Decolonising Racialised Labour

pickers

Convened by Dr Adil Hasan Khan
Melbourne Law School
Monday 28 May 2018
1:00pm - 2:00pm
Room 611, Level 6

Register

About the seminar

Critical scholarship on geographical indications (GIs) has increasingly focused upon their role in fostering development in the Global South. Recent work has drawn welcome attention to issues of governance and sparked new debates about the role of the state in GI regulation. We argue that this new emphasis needs to be coupled with a greater focus upon local social relations of power and interlinked issues of social justice. Rather than see GI regimes as apolitical technical administrative frameworks, we argue that they govern emerging public goods that should be forged to redress extant forms of social inequality and foster the inclusion of marginalized actors in commodity value chains.

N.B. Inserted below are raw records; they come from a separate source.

A (11-20)-oriented surface of Mg<sub>2</sub>SSe in P3m1, no. 156 (d<sub>slab</sub> = 10.4 Å) was studied in PBEsol (remark: doubtful: it includes the strain energy of another functional's geometry), where its surface energy γ equals 0.51 J/m^2.
Within PBEsol, a (010)-oriented surface of HfMoAs<sub>4</sub> in Cm, no. 8 (d<sub>slab</sub> = 10.1 Å) is found to have a surface energy γ of 1.65 J/m^2.
Within r2SCAN, the (110) surface of LaTh3Zn2 in Fmm2 (4.8 Å film) is found to have a surface energy γ of 1.05 J/m^2.
Within MACE-MPA-0 (machine-learned potential), a (11-20)-oriented surface of MgCdTe<sub>2</sub> in R3m, no. 160 (d<sub>slab</sub> = 7.0 Å) is found to have a surface energy γ of 0.24 J/m^2.
A (010)-oriented surface of MoWSi<sub>4</sub> in Cmmm, no. 65 (d<sub>slab</sub> = 11.7 Å) was studied in optB86b-vdW (remark: doubtful: it includes the strain energy of another functional's geometry), where its surface energy γ equals 2.70 J/m^2.
A (110)-oriented surface of Heusler MnNi<sub>2</sub>Si (d<sub>slab</sub> = 4.0 Å) was studied in PBE, where its surface energy γ equals 1.46 J/m^2.
Within PET-OMat-S (machine-learned potential), a (110)-oriented surface of MgHg<sub>2</sub> in I4/mmm, no. 139 (d<sub>slab</sub> = 8.3 Å) is found to have a surface energy γ of 0.26 J/m^2.
A (110)-oriented surface of fluorite-type LuH<sub>2</sub> in Fm-3m, no. 225 (d<sub>slab</sub> = 8.8 Å) was studied in r2SCAN (remark: doubtful: it includes the strain energy of another functional's geometry), where its surface energy γ equals 1.37 J/m^2.
Within SCAN, a (110)-oriented surface of zincblende CdTe in F-43m, no. 216 (d<sub>slab</sub> = 11.7 Å) (remark: doubtful: it includes the strain energy of another functional's geometry) is found to have a surface energy γ of 0.27 J/m^2.
A (10-10)-oriented surface of MoGe in P6/mmm, no. 191 (d<sub>slab</sub> = 10.9 Å) was studied in LDA (remark: doubtful: it includes the strain energy of another functional's geometry), where its surface energy γ equals 2.06 J/m^2.
Within PET-OMat-S (machine-learned potential), a (110)-oriented surface of Fe<sub>2</sub>Ni in I4/mmm, no. 139 (d<sub>slab</sub> = 5.3 Å) is found to have a surface energy γ of 2.48 J/m^2.
A (10-10)-oriented surface of B4 ZnO (d<sub>slab</sub> = 14.2 Å) was studied in PBE, where its surface energy γ equals 0.85 J/m^2.
Within PBE, a (110)-oriented surface of V<sub>2</sub>CrFe in P4/mmm, no. 123 (d<sub>slab</sub> = 6.0 Å) (remark: doubtful: it includes the strain energy of another functional's geometry) is found to have a surface energy γ of 2.95 J/m^2.
In experiments on KCl (Fm-3m), the surface energy is 0.11 J/m² (298 K). A (110)-oriented surface of CsCl-type KCl (d<sub>slab</sub> = 16.3 Å) was studied in MS2 (remark: doubtful: it includes the strain energy of another functional's geometry), where its surface energy γ equals 0.22 J/m^2.
A (001)-oriented surface of HfPdSi in Pnma, no. 62 (d<sub>slab</sub> = 7.5 Å) was studied in PBE (remark: doubtful: it includes the strain energy of another functional's geometry), where its surface energy γ equals 2.31 J/m^2.
A (100)-oriented surface of Zr<sub>4</sub>CAs<sub>4</sub> in I4/mmm, no. 139 (d<sub>slab</sub> = 7.0 Å) was studied in PBEsol, where its surface energy γ equals 0.78 J/m^2.
Experimentally, Ni (Fm-3m) has a mean surface energy of 2.28 J/m². A (001)-oriented surface of fcc Ni (d<sub>slab</sub> = 21.1 Å) was studied in r2SCAN, where its surface energy γ equals 2.55 J/m^2.
A (11-20)-oriented surface of BeGePAs in R3m, no. 160 (d<sub>slab</sub> = 5.7 Å) was studied in MACE-MPA-0 (machine-learned potential), where its surface energy γ equals 0.63 J/m^2.
Within PBE, a (001)-oriented surface of rutile RuO<sub>2</sub> (d<sub>slab</sub> = 4.6 Å) is found to have a surface energy γ of 1.97 J/m^2.
A (010)-oriented surface of TiSi in Cmmm, no. 65 (d<sub>slab</sub> = 8.1 Å) was studied in LDA, where its surface energy γ equals 1.48 J/m^2.
In the lab, Zr (α (hcp), P63/mmc) shows a mean surface energy of 1.9 J/m². A (0001)-oriented surface of α-Zr in P6<sub>3</sub>/mmc, no. 194 (d<sub>slab</sub> = 15.5 Å) was studied in PBEsol (remark: doubtful: it includes the strain energy of another functional's geometry), where its surface energy γ equals 1.75 J/m^2.
Within LDA, a (100)-oriented surface of Al<sub>5</sub>PAs<sub>4</sub> in I-4, no. 82 (d<sub>slab</sub> = 4.5 Å) (remark: doubtful: it includes the strain energy of another functional's geometry) is found to have a surface energy γ of 1.12 J/m^2.
A (100)-oriented surface of FeNiB<sub>2</sub> in Pmn2<sub>1</sub>, no. 31 (d<sub>slab</sub> = 4.6 Å) was studied in PBEsol (remark: doubtful), where its surface energy γ equals 3.35 J/m^2.
Within LDA, the (0001) surface of RuCo2 in P-3m1 (12.2 Å film) (remark: not the ground state; doubtful: it includes the strain energy of another functional's geometry) is found to have a surface energy γ of 2.95 J/m^2.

In many areas of the world, this will entail close attention to the historical specificities of colonial labor relations and their neocolonial legacies, which have entrenched conditions of racialized and gendered dispossession, particularly in plantation economies. Using examples from South Africa and South Asia, we illustrate how GIs conventionally reify territories in a fashion that obscures and/or naturalizes exploitative conditions of labor and unequal access to land-based resources, which are legacies of historical disenfranchisement. Like other forms of neoliberal governmentality that support private governance for public ends, however, GIs might be shaped to support new forms of social justice. We show how issues of labor and place-based livelihoods increasingly influence new policy directions within Fair Trade agendas while concerns with decolonizing agricultural governance now animate certification initiatives emerging from new social movements. Both provide models for shaping the governance and regulation of GIs in projects of rural territorial development that encompass principles of rights-based development to further social movements for rural social justice.

About the presenter

Rosemary J. Coombe is the Tier One Canada Research Chair in Law, Communication and Culture at York University. She holds doctoral degrees in law and anthropology and publishes widely in the fields of legal theory, cultural anthrpology and the critical study of intellectual property and heritage governmentality.